At first, Mark Rothko’s Orange and Yellow (1956) painting appears to be a simple camaraderie of two colours. He applied numerous layers of thin paint to the canvas, which soaked into the fabric. The painting is at once bold and peaceful, revealing new shapes and new shades of the original colours. These new shapes hint at the slow experience of looking, forming a collaboration between the oeuvre and the onlooker.

Mark Rothko’s Orange and Yellow (1956)

Meaningful encounters are equally important in film, specifically Contemplative Cinema. Expression in both Slow Art and Slow Cinema rely on the observer’s capacity to look, contemplate and linger. In these experimental films, however, the observer is encouraged to drift off and psychologically step outside and into an alternative space in which the film can be pondered from a distance “to think about and fill in aspects of plot, space, time and character deliberately left unclear by the filmmaker.” (Jaffe, 2014: 46)

Andy Warhol’s multi-hour movies where nothing happens are often cited for their slow moving and silent attributes. Sleep (1963), which premiered at the Gramercy Arts Theatre, lasts five hours and 21 minutes and consists entirely of a man sleeping. Warhol’s use of duplication and ultra-long shots rails against the norms of Hollywood speed, urging the spectator to find pleasure in their freedom to linger.

A still from Sleep—Andy Warhol

The focus on contemplation comes from a minimalism in relation to cinematic techniques: a slow cutting rate, less camera movement and a general tendency towards long(er) shots over close-ups, as opposed to the constant variation between long shots and close-ups so typical of conventional mainstream cinema (Jaffe: 2014: 4).

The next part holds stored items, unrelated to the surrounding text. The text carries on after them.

Computed values

rhombohedral O6Ta3Zr (space group R-3) was studied in GGA-PBEsol, where its bulk modulus equals 146 GPa. Within PET-OMat-S (machine-learned potential), Ba2CuAg (space group R3m) is found to have a bulk modulus of 10 GPa. orthorhombic GaMg3Sr (space group Cmcm) was studied in PET-MAD-S 1.6 (machine-learned potential), where its bulk modulus equals 32 GPa. rhombohedral AgN2NaO6 (space group R-3) was studied in PBEsol+D3(BJ), where its bulk modulus equals 41 GPa. cubic As2Mg6NP (space group Fm-3m) was studied in GGA-PBEsol, where its bulk modulus equals 71 GPa. monoclinic As2PSb3Sc6 (space group C2/m) was studied in MACE-MPA-0 (machine-learned potential), where its bulk modulus equals 74 GPa. Within PET-MAD-S 1.6 (machine-learned potential), cubic AlCZr3 (space group Pm-3m) is found to have a bulk modulus of 129 GPa. ZrRu2Sn (space group Fm-3m) was studied in PET-OMAD-S (machine-learned potential), where its bulk modulus equals 197 GPa.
At the HSE06+D3(BJ) level, AsSeCl [P3m1] shows a calculated band gap of 1.65 eV.
At the HSE06 level, the (001) surface of Cu5Zn6 [Immm] (11.3 Å film) shows a calculated band gap of 0.00 eV.
At the HSE06 level, tetragonal Mo3V5 [P4/mmm] shows a calculated band gap of 0.00 eV.
According to HSE06, the (010) facet of monoclinic GaPd2Pt3 [C2/m] (slab thickness = 4.2 Å) has a calculated band gap of 0.00 eV.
First-principles data

WC-type TaC (P-6m2) by MGGAC -> D(E) averaged from about 0.2 eV below to about 0.2 eV above E<sub>F</sub> 0.793 states/eV per atom, average band velocity magnitude at E<sub>F</sub> 3.721 10⁵ m/s
tetragonal LaMn<sub>2</sub>Ga<sub>2</sub> (I4/mmm) by DFT-LDA (remark: not the ground state) -> D(E) averaged from about 0.2 eV below to about 0.2 eV above E<sub>F</sub> 1.009 states/eV per atom, near-E<sub>F</sub> spin polarization -43.97 %, largest single-site spin moment (m<sub>max</sub>) 2.247 μB
trigonal Co<sub>2</sub>InGe<sub>2</sub> (P-3m1) by HSE06 hybrid DFT -> D(E) averaged from about 0.2 eV below to about 0.2 eV above E<sub>F</sub> 0.243 states/eV per atom
tetragonal CaNi<sub>2</sub>Si<sub>2</sub>N (I4/mmm) by MS2 -> D(E) averaged from about 0.2 eV below to about 0.2 eV above E<sub>F</sub> 0.310 states/eV per atom
tetragonal CaZr<sub>2</sub>Ir<sub>2</sub> (I4/mmm), -3% biaxial strain in the (001) plane by rev-vdW-DF2 -> D(E) averaged from about 0.2 eV below to about 0.2 eV above E<sub>F</sub> 0.644 states/eV per atom, strain energy per atom 20.66 meV atom⁻¹, direction-averaged in-plane stress σ<sub>ip</sub> (positive for tension) -5.203 GPa
HfZr3C4 (Pm-3m), on the lattice of HfNb3C4 by DFT (PBEsol) -> D(E) averaged from about 0.2 eV below to about 0.2 eV above E<sub>F</sub> 0.137 states/eV per atom
cubic Nb<sub>6</sub>GaBi (Pm-3) by PBEsol+SOC -> D(E) averaged from about 0.2 eV below to about 0.2 eV above E<sub>F</sub> 1.378 states/eV per atom
VSnS2Se2 (P-3m1) by r2SCAN+rVV10 -> D(E) averaged from about 0.2 eV below to about 0.2 eV above E<sub>F</sub> 0.279 states/eV per atom, near-E<sub>F</sub> spin polarization 84.89 %, largest single-site spin moment (m<sub>max</sub>) 1.373 μB
tetragonal ZrV<sub>2</sub>CuN (P4/mmm), on the lattice of ZrTi2CuN by DFT (PBEsol) -> D(E) averaged from about 0.2 eV below to about 0.2 eV above E<sub>F</sub> 0.819 states/eV per atom
monoclinic ordered Sn<sub>0.25</sub>Si<sub>0.25</sub>Ge<sub>0.5</sub> (Pm), +2% uniaxial strain along [010] by DFT (PBEsol) -> D(E) averaged from about 0.2 eV below to about 0.2 eV above E<sub>F</sub> 0.050 states/eV per atom, strain energy per atom 2.851 meV atom⁻¹, uniaxial stress (+ tensile, − compressive) 1.852 GPa
orthorhombic HfLuB<sub>4</sub> (Pmmm) by HSE06 hybrid DFT -> D(E) averaged from about 0.2 eV below to about 0.2 eV above E<sub>F</sub> 0.151 states/eV per atom
D022 VNi<sub>3</sub> (I4/mmm), -0.8% uniaxial strain along [001] by BLYP -> D(E) averaged from about 0.2 eV below to about 0.2 eV above E<sub>F</sub> 0.756 states/eV per atom, average band velocity magnitude at E<sub>F</sub> 2.533 10⁵ m/s, strain energy per atom 0.429 meV atom⁻¹, uniaxial stress (+ tensile, − compressive) -1.403 GPa
rhombohedral La<sub>2</sub>Ir<sub>3</sub>Ge (R-3m) by r2SCAN meta-GGA -> D(E) averaged from about 0.2 eV below to about 0.2 eV above E<sub>F</sub> 0.566 states/eV per atom
tetragonal ScTi<sub>4</sub>Cu (P4/mmm) by rVV10 -> D(E) averaged from about 0.2 eV below to about 0.2 eV above E<sub>F</sub> 1.085 states/eV per atom
tetragonal BaInGa<sub>3</sub> (I-4m2), +3% biaxial strain in the (001) plane by r2SCAN meta-GGA -> D(E) averaged from about 0.2 eV below to about 0.2 eV above E<sub>F</sub> 0.280 states/eV per atom, strain energy per atom 10.11 meV atom⁻¹, direction-averaged in-plane stress σ<sub>ip</sub> (positive for tension) 2.098 GPa
orthorhombic BaCdAu<sub>2</sub>Zn (F222) by WC -> D(E) averaged from about 0.2 eV below to about 0.2 eV above E<sub>F</sub> 0.427 states/eV per atom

Lav Diaz’s Melancholia embodies the physical stillness, emptiness and silence so prominent in Slow Cinema, with some shots lasting as long as three minutes. As they say, patience is a virtue.

Fashion, on the other hand, depends on constant and perpetual movement. There’s a much stronger focus on ‘the now’, causing the fashionable to be in a state of constant flux and transition. As Anja Aronowsky Cronberg laments in Issue Five of Vestoj, the depreciation of the present in matters of fashion “is what keeps the wheels of the system turning.”


However, Fashion’s dependency on acceleration means that the process of getting ready is seen as an activity that should take very little time. In the 18th and 19th centuries, more thought was put into dressing, which was made up of several different stages of preparation, and the bourgeois societies were expected to change clothes at least once a day.

Pina Bausch

Contemporary Slow Fashion harks back to these notions of contemplative dressing, but in terms of production rather than the actual act of getting dressed. Just one pair of Faustine Steinmetz’s reconstructed artisanal jeans takes 45 hours and three pairs of recycled jeans to weave – with a lot less waste involved.

Bausch’s soft movements juxtapose the precision of classical ballet and transition effortlessly from one level to the next, causing her entire form to move like magma. This particular choreography exudes a vulnerability and sensuality that feels entirely different to her Sacrificial Dance from Rite of Spring (3:34). In this routine, Bausch violently hurls herself across the stage and becomes stiffened, sharp and ecstatic. Such distinction serves to enhance the subtle pleasures of slowing down, which enables the body to morph, transform and sweep freely.

In matters of expression, slowness is multifaceted and serves to bring out the best in various art forms. It has become a tool for the onlooker who unlocks their own interpretation and discovers, with a bit of extra hard work, the unseen textures in a painting at first glance. It may take a little longer to plough through chunks of large text (to get to the damn point), but isn’t it great to discover these smaller details? Isn’t it more pleasurable to wait and see?

And, in matters of ‘stuff’, can slowness save the planet? Food for thought.